OptimizedThreadSafeRefCounting

What kind of optimization

#define cnter counter

UnsafeIgnore thread safety.
Trivial: Use atomics directly.
Optimized: Use 2 kinds of counter:
- If 2 ref_cnters are in the same thread, we can use local cnter whose overhead is very small.
- Once when the local cnter is 0, we subtract the expensive global atomic cnter.

Result for Benchmark

I test the performance of different ref_cnters.

Options:

LIBC++(LLVM)

STD=C++20

OPTIM: O3

COMPILER: CLANG-8.0

Optimized version is 1.5x faster.

Acctually multi-threading performance is very hard to messure(as the overhead of creating a thread is a bit huge to the ref_cnter's operations).
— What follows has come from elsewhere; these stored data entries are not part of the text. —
Al_Ge in GeSi7 (P-43m) was studied in ML-DD-RSH-CAM (remark: further charges may be stable), where its trap level Et − Ev (0/-) equals 0.0 eV.
V_Ge in LiAg3GeSe2O9 (P1) was studied in ML-r2SCAN with HSE06 band edges (remark: further charges may be stable), where its trap level Et − Ev (0/-) equals 1.1 eV.
V_As in Mg2SnGeAs4 (I-4) was studied in ML-DD-RSH-CAM (remark: further charges may be stable), where its trap level Et − Ev (0/-) equals 1.0 eV.
Within ML-r2SCAN with HSE06 band edges, N_S in orthorhombic AgGaS2 (remark: further charges may be stable) is found to have a trap level Et − Ev (0/-) of 0.7 eV.
Li on Ca's site in CaGa2O4 (P21/c) was studied in ML-r2SCAN with HSE06 band edges (remark: further charges may be stable), where its trap level Et − Ev (0/-) equals 1.5 eV.
Zr_Al in Mg2Al2Se5 (P-3m1) was studied in ML-r2SCAN+rVV10 with HSE06 band edges (remark: further charges may be stable), where its trap level Et − Ev (0/-) equals 2.1 eV.
Within ML-hybrid DFT (HSE06), Al_Ge in GeC (P63mc) (remark: further charges may be stable) is found to have a trap level Et − Ev (0/-) of 0.2 eV.
Within ML-r2SCAN with HSE06 band edges, N on S's site in PtS (P42/m) (remark: further charges may be stable) is found to have a trap level Et − Ev (0/-) of 0.4 eV.
N_O in Al2Si4O11 (P-1) was studied in ML-hybrid DFT (HSE06) (remark: further charges may be stable), where its trap level Et − Ev (0/-) equals 2.3 eV.
Within ML-r2SCAN with HSE06 band edges, Sn on Ga's site in In3GaN4 (Cm) (remark: further charges may be stable) is found to have a trap level Et − Ev (0/-) of 1.5 eV.
Be_Al in Al2O3 (R-3c) was studied in ML-r2SCAN with HSE06 band edges (remark: further charges may be stable), where its trap level Et − Ev (0/-) equals 1.9 eV.
Mg_Ga in Ag2InGaS4 (I-4) was studied in ML-r2SCAN with HSE06 band edges (remark: further charges may be stable), where its trap level Et − Ev (0/-) equals 0.1 eV.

So I tested it in single-thread case. But they're equal as the aim of benchmark is how many benefits we can take when we are "local".

Code for Benchmark

C++ Quick Bench

Please add the ref_cnter class before using the following codes.

constexpr std::size_t sz = 5000;

static void opt_refcnt(benchmark::State& state) {
  using namespace ganler::opt;
  ref_cnter cnter;
  ref_cnter cnter_;
  benchmark::DoNotOptimize(cnter);
  benchmark::DoNotOptimize(cnter_);
  for (auto _ : state) {
    { // Test passed.
      cnter = cnter_;
      cnter_ = cnter;
    }
  }
}
BENCHMARK(opt_refcnt);

static void trivial_refcnt(benchmark::State& state) {
  using namespace ganler::trivial;
  ref_cnter cnter;
  ref_cnter cnter_;
  benchmark::DoNotOptimize(cnter);
  benchmark::DoNotOptimize(cnter_);
  for (auto _ : state) {
    { // Test passed.
      cnter = cnter_;
      cnter_ = cnter;
    }
  }
}
// Register the function as a benchmark
BENCHMARK(trivial_refcnt);

Details

We can see that the assembly of the benchmark:

For trivial implementation atomic operation is the bottleneck.

For optimized version ++/-- is no longer the bottleneck

Note that 405b86 is related to the for-loop stuff.

And GCC

Acctually I cannot understand the results of GCC 9.1. Optimized version is just 1.1x faster.

(Maybe gcc considered the optimization for local atomic operation).

(But the optimized version is as fast as the empty loop).